Also Tuesday, US President Barack Obama made a direct appeal to the Iranian people, saying there was "no reason for the United States and Iran to be divided from one another."

 

In a video message marking the Persian new year, known as Nowruz, Obama said the US seeks a dialogue with the Iranian people in order to hear their views and understand their aspirations. And he sharply rebuked the Iranian government for setting up an "electronic curtain" around its people that the US says blocks access to much of the outside world.

 

"Increasingly, the Iranian people are denied the basic freedom to access the information that they want," Obama said. "Instead, the Iranian government jams satellite signals to shut down television and radio broadcasts. It censors the Internet to control what the Iranian people can see and say. The regime monitors computers and cell phones for the sole purpose of protecting its own power."

 

US eases Iranian web use

The president has often sought to use the occasion of Nowruz to separate America's relationship with the Iranian people from its tumultuous dealings with the government in Tehran, which the US and its allies say is defying its international obligations by pursuing an illicit nuclear program.

 

Fears of a preemptive Israeli strike on Iranian nuclear facilities have added fresh urgency to those concerns in the first months of this year.
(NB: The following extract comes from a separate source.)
{"formula": "cubic HfIr3", "sg": "Pm-3m", "case": "ε_biax = -1.2% in the (001) plane", "xc": "PBE", "theoretical band gap [eV]": 0.00}
{"formula": "rhombohedral Zr2CN", "sg": "R-3m", "xc": "rev-vdW-DF2", "density of states within about 0.2 eV of the Fermi level [states/eV per atom]": 0.257, "mean Fermi velocity [10⁵ m/s]": 8.199}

The Obama administration opposes using military force against Iran at this point, preferring to rely on a steam of economic sanctions aimed at pressuring Iran to abandon its nuclear ambitions.

 

Obama, despite his focus on increasingly strict sanctions, said in his Nowruz message that his administration wanted to make it easier for US businesses to provide software and services in Iran that would make it easier for the Iranian people to use the Internet.

 

The Treasury Department issued new guidelines Tuesday allowing US companies to export software and other materials to Iran that support Internet messaging services like Skype and Yahoo Messenger, Internet browsers and other online communications capabilities.

 

"The United States will continue to draw attention to the electronic curtain that is cutting the Iranian people off from the world," Obama said. "And we hope that others will join us in advancing a basic freedom for the Iranian people: the freedom to connect with one another, and with their fellow human beings."

 

Iran insists its nuclear program is for peaceful purposes and says it is not pursuing a bomb.